(Extract Opens)

21 February 2006

Iraq Power Shift Widens a Gulf Between Sects

By Sabrina Tavernise
The New York Times, 18 February 2006

BAGHDAD, Iraq, Feb. 17 — Not long after the Americans occupied Iraq, strange things began happening in the family of Fatin Abdel Sattar, a Sunni Arab.

Her teenage son stopped giving his Sunni name in Shiite areas. Her sister's marriage fell apart as her Shiite husband turned his anger over old wounds on his Sunni spouse.

"We're concluding that it's better not to marry those from another sect," Ms. Abdel Sattar said, "to avoid problems in the future, to try to make our children's lives a little easier."

Of all of the changes that have swept Iraqi society since the American invasion almost three years ago, one of the quieter ones, yet also one of the most profound, has been the increased identification with one's own sect. In the poisonous new mix of violence, sectarian politics and lawlessness, families are turning inward to protect themselves.

"Since the state was dismantled in Iraq, institutions have disappeared and people have withdrawn into their clans and tribes," Ayad Allawi, the former prime minister, said in a recent interview.

The trend badly damaged the fortunes of Mr. Allawi's bloc of secular parties in the December elections for Parliament, as the vast majority of Iraq's 11.9 million voters cast ballots along sectarian and ethnic lines.

As a result, tribal ties now bind more firmly. Social life has withdrawn from clubs to homes. Mixed marriages are more carefully considered. "For a parent, the first question now is going to be: Sunni or Shiite?" said Shatha al-Quraishi, an Iraqi lawyer who specializes in family law. "People are starting to talk about it. I can feel it. I can touch that something has changed."

(Extract Closes)

▶ Task requirements
**A.** According to the article on the sectarian divide in Iraq, in what area of law does Shatha al-Quraishi specialize?
**B.** List the full names of all the people who are directly quoted in the article on the sectarian divide in Iraq.

(Source material Opens)

DFT results

crystal, space group, system, method, remark, result
TaSi2, P6222, "Sn on Si's site at the stacking fault on (0001), with a shift of 1/6[2-1-10]", PBEsol on r²SCAN geometries, not checked against measurements, "ΔE_seg (site adjacent to the fault plane, nearest position, negative = segregation favored) -0.134 eV; ΔE_seg (most favorable site near the fault, negative = segregation favored) -0.295 eV"
Si, Fd-3m, "Sc on Si's site at the coherent twin boundary on (111), charge -1", PBEsol on rescaled r²SCAN geometries (VASP), not checked against measurements; a lower structure may be missing, "ΔE_seg (site adjacent to the fault plane, nearest position, negative = segregation favored) -0.028 eV; ΔE_seg (most favorable site near the fault, negative = segregation favored) -0.358 eV"
Ag (elemental silver), Fm-3m, Sn_Ag at the (111) intrinsic stacking fault, PBEsol on rescaled r²SCAN geometries (VASP), not checked against measurements, "ΔE_seg (site adjacent to the fault plane, nearest position, negative = segregation favored) -0.063 eV"
Ge (germanium), Fd-3m, "S_Ge at the (111) intrinsic stacking fault, net charge 0 e", PBEsol on rescaled r²SCAN geometries (VASP), not checked against measurements; the reference site may not be converged; a lower structure may be missing, "ΔE_seg (site adjacent to the fault plane, nearest position, negative = segregation favored) -0.252 eV"
Al3Sc (scandium trialuminide), Pm-3m, "ruthenium on the aluminum sublattice at an SISF on (111), one half-crystal displaced by 1/3[-1-12] relative to the other", RPBE on r²SCAN geometries, not checked against measurements; the reference site may not be converged, "ΔE_seg (site adjacent to the fault plane, nearest position, negative = segregation favored) -0.281 eV"
Si in place of one Rh atom 0.8 Å below the Si-terminated MnP-type RhSi(011) surface, -, b < a < c setting, BEEF-vdW on rescaled rev-vdW-DF2 geometries, "the same calculation in rev-vdW-DF2 missed its lab check on pure metals; metastable, as a structure with a displaced host atom lies lower; reference state: a whole plane shifted sideways, so it may depend on the slab's size", segregation energy relative to the equivalent site 3.3 Å below the surface (negative if this site is favored) -0.47 eV
Rh (rhodium metal), Fm-3m, Ga substituting for Rh at the (111) coherent twin boundary, RPBE on r²SCAN geometries, not checked against measurements, "ΔE_seg (site adjacent to the fault plane, nearest position, negative = segregation favored) -0.061 eV; ΔE_seg (most favorable site near the fault, negative = segregation favored) -0.052 eV"
substitutional Hf at the Ir site 0.6 Å below the Si-terminated IrSi(011) surface, -, "lattice constants ordered b < a < c, hafnium displaced from the site upon relaxation", r²SCAN+rVV10 on rescaled rev-vdW-DF2 geometries, "the same calculation in rev-vdW-DF2 missed its lab check on pure metals; reference state: a whole plane shifted sideways, so it may depend on the slab's size", segregation energy relative to the equivalent site 3.5 Å below the surface (negative if this site is favored) 0.16 eV
GaAs, F-43m, "Ti on Ga's site at the coherent twin boundary on (111), a rotation twin, charge +1", r²SCAN (VASP), not checked against measurements; uncertain by about 0.005 eV from the potential step across the fault, "dopant segregation energy at the site closest to the fault plane, taken from the side of the polar fault with the lower dopant energy, negative values meaning segregation is favored -0.069 eV"
SiC (silicon carbide), P6_3mc, "substitutional Zr on the Si site at the (4,1) stacking fault on the (0001) plane, 4H stacking, Zhdanov indices ordered towards the Si face, total charge 0 e", PBEsol on rescaled r²SCAN geometries (VASP), not checked against measurements, "ΔE_seg = E(site nearest fault plane) − E(bulk cubic site) 0.180 eV; E_seg at the lowest-energy site near the fault (referenced to the cubic site in the bulk, negative means bound) 0.010 eV"
Ru (ruthenium metal), P6_3/mmc, Be_Ru at the unstable stacking fault along the 1/3[1-100] slip path on (0001), RPBE on r²SCAN geometries, not checked against measurements; the reference site may not be converged, "ΔE_seg (site adjacent to the fault plane, nearest position, negative = segregation favored) -0.415 eV"
Ti (titanium), P6_3/mmc, Cr_Ti at the (0001) I2 stacking fault, RPBE on r²SCAN geometries, not checked against measurements, "ΔE_seg (site adjacent to the fault plane, nearest position, negative = segregation favored) -0.021 eV; ΔE_seg (most favorable site near the fault, negative = segregation favored) -0.074 eV"
C, Fd-3m, "Sb on C's site at the coherent twin boundary on (111), charge +1", PBEsol on r²SCAN geometries, not checked against measurements, "ΔE_seg (site adjacent to the fault plane, nearest position, negative = segregation favored) -0.444 eV"
ZnTe, F-43m, "P on Te's site at the coherent twin boundary on (111), a rotation twin, charge -1", PBEsol on r²SCAN geometries, not checked against measurements, "dopant segregation energy at the site closest to the fault plane, taken from the side of the polar fault with the lower dopant energy, negative values meaning segregation is favored 0.029 eV; dopant segregation energy at the most favorable site near the fault, taken from the side of the polar fault with the lower dopant energy, negative values meaning segregation is favored 0.000 eV"
GaP (gallium(III) phosphide), F-43m, "Bi_P at the (110) APB, laterally displaced from the ideal structure, net charge 0 e (e > 0)", PBEsol on rescaled r²SCAN geometries (VASP), not checked against measurements; the reference site may not be converged, "ΔE_seg (site adjacent to the fault plane, nearest position, negative = segregation favored) -0.205 eV"
CdTe (cadmium telluride), F-43m, "N_Te at the (111) intrinsic stacking fault, net charge -1 e", PBEsol on r²SCAN geometries, not checked against measurements, "dopant segregation energy at the site closest to the fault plane, taken from the side of the polar fault with the lower dopant energy, negative values meaning segregation is favored 0.032 eV; dopant segregation energy at the most favorable site near the fault, taken from the side of the polar fault with the lower dopant energy, negative values meaning segregation is favored 0.017 eV"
Calculated properties

## RbCd$_{4}$P$_{2}$Sb (R$\bar{3}$m, rhombohedral), in the RbCd$_{4}$P$_{2}$As lattice
rev-vdW-DF2 results
density of states within about 0.2 eV of the Fermi level: 0.074 states/eV per atom

## ScAlPAs (Cm)
PBEsol results
lowest optical phonon at the zone centre (negative if imaginary): 43.05 cm⁻¹
mean electronic relative permittivity: 9.456
long-wavelength refractive index (mean over directions): 3.075

## CoNi2Cd3 (P4/mmm), on the lattice of CoNi2Ga3
PBEsol+SOC results
density of states within about 0.2 eV of the Fermi level: 0.604 states/eV per atom

## Y$_{6}$Zn$_{3}$HgIn$_{2}$ (I4mm, tetragonal)
PBEsol results
bulk modulus: 68 GPa

## BaRaCaSO$_{6}$ (F$\bar{4}$3m, cubic)
PET-MAD-S 1.6 (machine-learned potential) results
lowest optical phonon at the zone centre (negative if imaginary): 119.8 cm⁻¹

## La$_{2}$Pd$_{2}$GaAs (P$\bar{6}$m2, hexagonal)
r²SCAN results
density of states within about 0.2 eV of the Fermi level: 0.741 states/eV per atom
Drude plasma energy (mean over directions): 3.431 eV
Drude plasma energy (in the basal plane): 3.756 eV
Drude plasma energy (along c): 2.666 eV
resistivity times mean free path, ρλ (mean over directions): 17.71 10⁻¹⁶ Ω m²
resistivity times mean free path, ρλ (in the basal plane): 17.46 10⁻¹⁶ Ω m²

## Ca$_{2}$SnO$_{4}$ (calcium orthostannate) (Pbam, orthorhombic)
r²SCAN results
lattice constant a: 5.745 Å
lattice constant b: 9.713 Å
lattice constant c: 3.266 Å
density: 4.790 g/cm³
mean distance to the nearest neighbour: 2.154 Å
lab value: a = 5.75, b = 9.699, c = 3.266 Å (orthorhombic Pb2PtO4-type, powder XRD, on the paper's own axes)

## Na$_{2}$TlNbO$_{4}$ (I$\bar{4}$2m, tetragonal), under biaxial strain of -1% in the (001) plane
LDA results
energy relative to the unstrained cell: 0.859 meV/atom
mean in-plane stress, positive in tension: -0.892 GPa

## RbKZnSn (P2$_{1}$/m, monoclinic), under biaxial strain of +3.6% in the (001) plane
HSE06 results
longest distance from Rb to its first shell of neighbours: 4.567 Å
strain normal to the (001) plane: -3.891 %

## K6Cu2IBr3 (C2)
r²SCAN+D4 results
volume: 37.8 Å³/atom

## Hf3WO8 (Immm)
BLYP results
density of states within about 0.4 eV of the Fermi level: 0.515 states/eV per atom

## CaPtAl$_{3}$ (I4mm, tetragonal)
HSE06 results
bulk modulus: 84 GPa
DFT results

## rock-salt TiB (space group Fm-3m)
DFT-LDA results
density of states within about 0.2 eV of the Fermi level: 0.586 states/eV per atom
mean Fermi velocity: 5.826 10⁵ m/s
shear modulus (Hill average): 86.90 GPa
Young's modulus (Hill average): 227.1 GPa
elastic constant C11: 464.8 GPa
elastic constant C12: 61.35 GPa
experiment: TiB (Pnma): Young's modulus = 467 GPa (whisker)

## niccolite (AsNi), [0001] axis strained uniaxially by +0.75%
optB88-vdW results
density of states within about 0.2 eV of the Fermi level: 0.593 states/eV per atom
mean Fermi velocity: 5.650 10⁵ m/s
energy relative to the unstrained cell: 0.326 meV/atom
uniaxial stress, positive in tension: 1.001 GPa

## GeIn2Li (space group #225)
DFT (PBEsol) results
density of states within about 0.2 eV of the Fermi level: 0.531 states/eV per atom
mean Fermi velocity: 6.528 10⁵ m/s
elastic constant C11: 34.04 GPa
elastic constant C12: 50.78 GPa
elastic constant C44: 10.25 GPa

## hexagonal close-packed Mg
r2SCAN meta-GGA results
density of states within about 0.2 eV of the Fermi level: 0.388 states/eV per atom
shear modulus (Hill average): 22.95 GPa
Young's modulus (Hill average): 57.72 GPa
elastic constant C11: 70.52 GPa
elastic constant C12: 27.20 GPa
elastic constant C13: 21.26 GPa
experiment: shear modulus = 17 GPa (298 K, annealed), Young's modulus = 45 GPa (soft), C11 = 58.5 GPa (hcp, single crystal, 298 K), C12 = 26.1 GPa (hcp), C13 = 21.7 GPa (single crystal, 298 K, adiabatic, ultrasonic pulse)

## FeB-type LaSi (space group #62)
DFT (PBEsol) results
density of states within about 0.2 eV of the Fermi level: 0.878 states/eV per atom
shear modulus (Hill average): 42.30 GPa
Young's modulus (Hill average): 106.5 GPa
Poisson's ratio (Hill average): 0.259
longitudinal speed of sound in a polycrystal: 4.821 km/s
transverse speed of sound in a polycrystal: 2.748 km/s

## AlMoNiW (space group #216), using the TiWMoAl cell parameters
r2SCAN meta-GGA results
remark: doubtful: the cells may be in different spin or electronic states, so their differences needn't come from the stated change
density of states within about 0.2 eV of the Fermi level: 0.365 states/eV per atom
mean Fermi velocity: 4.264 10⁵ m/s
Drude plasma energy (mean over directions): 3.659 eV
resistivity times mean free path, ρλ (mean over directions): 19.94 10⁻¹⁶ Ω m²

## Pt2Al3 (space group P-3m1), +3% biaxial strain in the (0001) plane
PW91 results
density of states within about 0.2 eV of the Fermi level: 0.193 states/eV per atom
energy relative to the unstrained cell: 24.16 meV/atom
mean in-plane stress, positive in tension: 7.628 GPa

## Ga (space group Cmce), -1% uniaxial strain along [100]
revPBE+D3(BJ) results
density of states within about 0.2 eV of the Fermi level: 0.186 states/eV per atom
mean Fermi velocity: 8.037 10⁵ m/s
uniaxial stress, positive in tension: -0.287 GPa

## CMoW (space group #31)
DFT (PBEsol) results
density of states within about 0.2 eV of the Fermi level: 0.529 states/eV per atom
shear modulus (Hill average): 174.3 GPa
Young's modulus (Hill average): 445.6 GPa
Drude plasma energy (mean over directions): 5.986 eV
resistivity times mean free path, ρλ (mean over directions): 8.175 10⁻¹⁶ Ω m²
Poisson's ratio (Hill average): 0.278

## D022 Al3Hf
DFT (PBE) results
density of states within about 0.2 eV of the Fermi level: 0.322 states/eV per atom
mean Fermi velocity: 6.460 10⁵ m/s

## Heusler AlCu2Hf (space group #225)
DFT-LDA results
density of states within about 0.2 eV of the Fermi level: 0.296 states/eV per atom
mean Fermi velocity: 7.686 10⁵ m/s

## rock-salt NbC (space group Fm-3m)
DFT (PBEsol) results
density of states within about 0.2 eV of the Fermi level: 0.359 states/eV per atom
mean Fermi velocity: 8.233 10⁵ m/s
Drude plasma energy (mean over directions): 7.565 eV
resistivity times mean free path, ρλ (mean over directions): 7.100 10⁻¹⁶ Ω m²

First-principles data

rev-vdW-DF2 gives Ti(CH3)2Cp adsorbed on Si-terminated C54-TiSi2(111) (remark: some starts fell apart, so it may be short-lived) a shortest Ti–Si bond length between adsorbate and surface of 2.75 angstrom, a minimum Ti-Ti bond length between adsorbate and surface of 2.85 angstrom, a shortest C–Si bond length between adsorbate and surface of 1.97 angstrom, a longest Ti-C bond length in the adsorbate of 2.54 angstrom, a Ti–H bond distance in the adsorbate of 2.06 angstrom and a d(C–C) in the adsorbate of 1.42 angstrom.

1. amorphous InGaZnO4 of low density (5.53 g/cm³), O atom (bonded to 2 Ga and 1 Zn; 2.88 Å from the defect) at an O vacancy holding one H (charge +1; as H on metal; the missing O was bonded to 1 In, 1 Ga and 1 Zn; nearest metals Ga at 1.7 Å, Zn at 2.0 Å, In at 2.3 Å, Ga at 2.8 Å and Ga at 3.3 Å): r²SCAN (remark: not checked against measurements; a learned potential made the glass; includes a lasting rearrangement of the glass; without the cell's charged background, about 0.2 eV higher per unit of positive charge; with the core hole its sign may differ) initial-state contribution to the O 1s binding energy shift from the average over O atoms in the defect-free film 0.54 eV, initial-state O 1s core-level binding energy shift relative to the same atom in the defect-free structure 0.15 eV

(Source material Closes)

▶ Response list
**A.** Family law.

**B.** Fatin Abdel Sattar, Ayad Allawi, Shatha al-Quraishi